> _Your task_
Please transcribe exactly, and only, the lines of the data below between the line holding "38.92 cm-1 |" and the line holding "47.64 cm-1 |", inclusive.

> _Data supplied_
────────────────
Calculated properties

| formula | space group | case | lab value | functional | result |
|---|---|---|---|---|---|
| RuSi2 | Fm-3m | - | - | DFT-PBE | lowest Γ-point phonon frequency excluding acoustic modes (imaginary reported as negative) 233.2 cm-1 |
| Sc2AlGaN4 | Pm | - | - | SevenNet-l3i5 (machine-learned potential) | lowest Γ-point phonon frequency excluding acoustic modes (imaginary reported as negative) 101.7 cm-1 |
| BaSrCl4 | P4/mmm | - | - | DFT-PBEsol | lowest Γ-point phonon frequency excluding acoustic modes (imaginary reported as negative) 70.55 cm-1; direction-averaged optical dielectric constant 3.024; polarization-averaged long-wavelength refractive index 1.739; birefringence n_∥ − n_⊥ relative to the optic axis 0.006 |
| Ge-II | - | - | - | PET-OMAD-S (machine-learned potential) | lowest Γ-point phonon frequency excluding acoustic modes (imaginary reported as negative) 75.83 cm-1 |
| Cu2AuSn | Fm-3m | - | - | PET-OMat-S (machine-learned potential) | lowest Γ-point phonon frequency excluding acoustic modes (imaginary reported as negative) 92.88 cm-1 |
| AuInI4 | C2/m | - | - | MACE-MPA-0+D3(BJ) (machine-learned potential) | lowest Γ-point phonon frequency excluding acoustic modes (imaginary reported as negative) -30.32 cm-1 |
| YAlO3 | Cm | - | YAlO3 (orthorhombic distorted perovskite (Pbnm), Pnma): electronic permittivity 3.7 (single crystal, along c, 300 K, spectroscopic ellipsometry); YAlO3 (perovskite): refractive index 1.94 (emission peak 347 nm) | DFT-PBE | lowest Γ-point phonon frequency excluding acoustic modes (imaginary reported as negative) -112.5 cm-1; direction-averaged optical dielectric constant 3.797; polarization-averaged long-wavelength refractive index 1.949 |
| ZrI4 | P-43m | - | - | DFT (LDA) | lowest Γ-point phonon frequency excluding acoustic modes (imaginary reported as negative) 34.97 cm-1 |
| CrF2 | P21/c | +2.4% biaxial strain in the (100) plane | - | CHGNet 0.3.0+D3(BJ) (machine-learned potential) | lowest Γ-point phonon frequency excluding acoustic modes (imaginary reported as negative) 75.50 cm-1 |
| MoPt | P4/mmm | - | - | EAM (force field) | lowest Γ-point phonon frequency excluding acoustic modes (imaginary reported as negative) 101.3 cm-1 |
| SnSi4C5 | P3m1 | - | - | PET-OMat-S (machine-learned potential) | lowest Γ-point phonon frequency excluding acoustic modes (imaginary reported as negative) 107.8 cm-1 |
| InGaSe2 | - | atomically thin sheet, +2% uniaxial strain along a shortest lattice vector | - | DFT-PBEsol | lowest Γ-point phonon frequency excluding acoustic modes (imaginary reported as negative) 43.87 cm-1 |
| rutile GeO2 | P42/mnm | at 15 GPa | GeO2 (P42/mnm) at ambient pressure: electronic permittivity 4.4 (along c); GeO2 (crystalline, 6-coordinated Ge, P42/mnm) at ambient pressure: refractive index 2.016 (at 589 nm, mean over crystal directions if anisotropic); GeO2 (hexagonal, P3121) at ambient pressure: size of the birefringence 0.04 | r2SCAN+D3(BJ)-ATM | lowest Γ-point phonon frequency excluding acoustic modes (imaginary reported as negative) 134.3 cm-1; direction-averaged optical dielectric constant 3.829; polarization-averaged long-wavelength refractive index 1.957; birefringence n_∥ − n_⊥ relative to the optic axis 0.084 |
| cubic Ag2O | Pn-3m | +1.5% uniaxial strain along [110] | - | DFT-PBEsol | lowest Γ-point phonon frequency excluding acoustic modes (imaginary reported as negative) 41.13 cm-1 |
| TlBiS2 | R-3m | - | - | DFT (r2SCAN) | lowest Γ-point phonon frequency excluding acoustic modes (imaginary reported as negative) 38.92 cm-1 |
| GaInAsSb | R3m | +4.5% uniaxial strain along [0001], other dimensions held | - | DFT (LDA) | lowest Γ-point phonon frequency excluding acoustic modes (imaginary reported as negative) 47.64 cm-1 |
────────────────
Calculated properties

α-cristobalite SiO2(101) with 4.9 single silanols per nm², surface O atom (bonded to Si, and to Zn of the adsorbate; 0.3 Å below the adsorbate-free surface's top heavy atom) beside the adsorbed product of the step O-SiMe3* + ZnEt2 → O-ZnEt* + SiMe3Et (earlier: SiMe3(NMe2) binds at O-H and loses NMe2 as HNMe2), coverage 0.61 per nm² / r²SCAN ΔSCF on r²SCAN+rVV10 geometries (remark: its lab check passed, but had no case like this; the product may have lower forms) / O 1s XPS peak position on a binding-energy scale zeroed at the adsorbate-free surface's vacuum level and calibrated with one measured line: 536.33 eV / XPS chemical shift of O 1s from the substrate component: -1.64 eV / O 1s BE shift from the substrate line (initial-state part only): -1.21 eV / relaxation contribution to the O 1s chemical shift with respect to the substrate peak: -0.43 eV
────────────────
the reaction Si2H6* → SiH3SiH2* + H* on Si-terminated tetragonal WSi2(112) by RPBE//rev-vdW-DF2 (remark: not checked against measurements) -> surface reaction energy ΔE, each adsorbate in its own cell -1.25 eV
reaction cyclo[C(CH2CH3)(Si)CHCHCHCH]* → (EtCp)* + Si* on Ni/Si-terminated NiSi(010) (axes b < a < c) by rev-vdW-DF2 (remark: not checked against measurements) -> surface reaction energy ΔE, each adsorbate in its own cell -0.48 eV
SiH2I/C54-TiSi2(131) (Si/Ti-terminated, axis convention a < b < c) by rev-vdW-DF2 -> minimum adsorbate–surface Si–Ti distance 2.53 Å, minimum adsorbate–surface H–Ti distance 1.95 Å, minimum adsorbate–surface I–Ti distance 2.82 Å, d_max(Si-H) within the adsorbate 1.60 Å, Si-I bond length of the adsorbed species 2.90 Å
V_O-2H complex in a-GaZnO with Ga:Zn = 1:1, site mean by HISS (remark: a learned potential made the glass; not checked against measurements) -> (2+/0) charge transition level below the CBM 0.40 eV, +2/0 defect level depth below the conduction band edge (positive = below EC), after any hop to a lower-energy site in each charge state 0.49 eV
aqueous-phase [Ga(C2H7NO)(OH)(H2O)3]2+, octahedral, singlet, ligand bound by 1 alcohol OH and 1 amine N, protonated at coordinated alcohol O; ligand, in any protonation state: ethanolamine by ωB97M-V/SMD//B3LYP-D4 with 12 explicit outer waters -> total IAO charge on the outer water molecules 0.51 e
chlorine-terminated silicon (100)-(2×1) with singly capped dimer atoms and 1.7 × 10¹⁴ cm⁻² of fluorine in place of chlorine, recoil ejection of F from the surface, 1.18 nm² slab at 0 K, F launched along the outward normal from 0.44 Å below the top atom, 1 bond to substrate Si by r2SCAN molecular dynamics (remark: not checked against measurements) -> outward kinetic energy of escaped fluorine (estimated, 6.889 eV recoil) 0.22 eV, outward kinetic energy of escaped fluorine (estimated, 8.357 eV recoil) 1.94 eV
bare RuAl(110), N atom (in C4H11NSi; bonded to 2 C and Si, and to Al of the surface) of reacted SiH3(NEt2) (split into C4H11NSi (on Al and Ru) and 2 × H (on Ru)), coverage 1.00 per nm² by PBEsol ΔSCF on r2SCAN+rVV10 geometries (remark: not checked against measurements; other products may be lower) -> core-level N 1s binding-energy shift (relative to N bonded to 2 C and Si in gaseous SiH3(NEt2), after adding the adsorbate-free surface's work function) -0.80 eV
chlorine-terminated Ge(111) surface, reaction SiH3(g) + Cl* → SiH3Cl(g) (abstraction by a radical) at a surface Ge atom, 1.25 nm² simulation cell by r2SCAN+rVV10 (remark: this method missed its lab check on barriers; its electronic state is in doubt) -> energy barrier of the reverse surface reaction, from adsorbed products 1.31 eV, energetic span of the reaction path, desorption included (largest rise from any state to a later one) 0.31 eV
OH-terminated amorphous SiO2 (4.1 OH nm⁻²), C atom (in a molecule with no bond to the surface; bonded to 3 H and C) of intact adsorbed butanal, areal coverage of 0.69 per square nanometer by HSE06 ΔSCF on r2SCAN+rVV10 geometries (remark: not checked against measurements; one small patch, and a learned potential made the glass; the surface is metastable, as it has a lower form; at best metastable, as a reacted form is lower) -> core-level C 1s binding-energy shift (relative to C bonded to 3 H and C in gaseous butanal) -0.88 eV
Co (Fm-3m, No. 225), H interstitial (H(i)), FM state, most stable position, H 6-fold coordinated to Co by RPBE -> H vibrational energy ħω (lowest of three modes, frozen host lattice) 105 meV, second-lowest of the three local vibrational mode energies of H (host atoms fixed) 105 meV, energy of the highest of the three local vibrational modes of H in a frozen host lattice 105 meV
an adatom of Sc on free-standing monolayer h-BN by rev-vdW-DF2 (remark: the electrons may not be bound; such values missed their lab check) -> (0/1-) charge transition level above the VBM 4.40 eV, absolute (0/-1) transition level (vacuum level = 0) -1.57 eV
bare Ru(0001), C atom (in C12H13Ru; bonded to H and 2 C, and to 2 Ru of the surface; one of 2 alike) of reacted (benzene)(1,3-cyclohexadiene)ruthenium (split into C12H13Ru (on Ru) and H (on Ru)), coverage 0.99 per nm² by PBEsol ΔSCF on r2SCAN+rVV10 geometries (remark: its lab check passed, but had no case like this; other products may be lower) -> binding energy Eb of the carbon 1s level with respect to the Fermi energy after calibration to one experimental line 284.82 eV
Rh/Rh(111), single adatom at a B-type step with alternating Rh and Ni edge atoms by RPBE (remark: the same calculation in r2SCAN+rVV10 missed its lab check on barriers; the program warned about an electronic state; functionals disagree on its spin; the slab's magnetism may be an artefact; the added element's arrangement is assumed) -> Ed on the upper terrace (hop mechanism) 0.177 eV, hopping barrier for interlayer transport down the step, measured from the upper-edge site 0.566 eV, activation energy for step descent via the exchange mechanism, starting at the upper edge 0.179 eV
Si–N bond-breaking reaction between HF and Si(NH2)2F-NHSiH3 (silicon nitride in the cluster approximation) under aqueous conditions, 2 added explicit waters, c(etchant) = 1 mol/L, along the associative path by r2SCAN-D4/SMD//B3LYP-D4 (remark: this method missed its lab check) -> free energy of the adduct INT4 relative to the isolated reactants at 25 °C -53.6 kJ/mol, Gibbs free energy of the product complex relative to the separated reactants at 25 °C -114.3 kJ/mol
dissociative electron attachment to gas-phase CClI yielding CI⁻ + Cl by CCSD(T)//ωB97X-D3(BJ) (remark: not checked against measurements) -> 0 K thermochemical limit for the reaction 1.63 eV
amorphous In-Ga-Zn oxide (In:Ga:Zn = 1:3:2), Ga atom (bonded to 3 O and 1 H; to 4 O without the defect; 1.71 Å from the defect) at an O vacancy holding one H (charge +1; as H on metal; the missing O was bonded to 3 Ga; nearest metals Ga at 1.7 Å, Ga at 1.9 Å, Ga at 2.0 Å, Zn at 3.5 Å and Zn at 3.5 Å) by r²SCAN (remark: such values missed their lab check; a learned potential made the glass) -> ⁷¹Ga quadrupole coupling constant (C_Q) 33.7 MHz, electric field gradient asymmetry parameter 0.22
────────────────
> _Answer space_
| TlBiS2 | R-3m | - | - | DFT (r2SCAN) | lowest Γ-point phonon frequency excluding acoustic modes (imaginary reported as negative) 38.92 cm-1 |
| GaInAsSb | R3m | +4.5% uniaxial strain along [0001], other dimensions held | - | DFT (LDA) | lowest Γ-point phonon frequency excluding acoustic modes (imaginary reported as negative) 47.64 cm-1 |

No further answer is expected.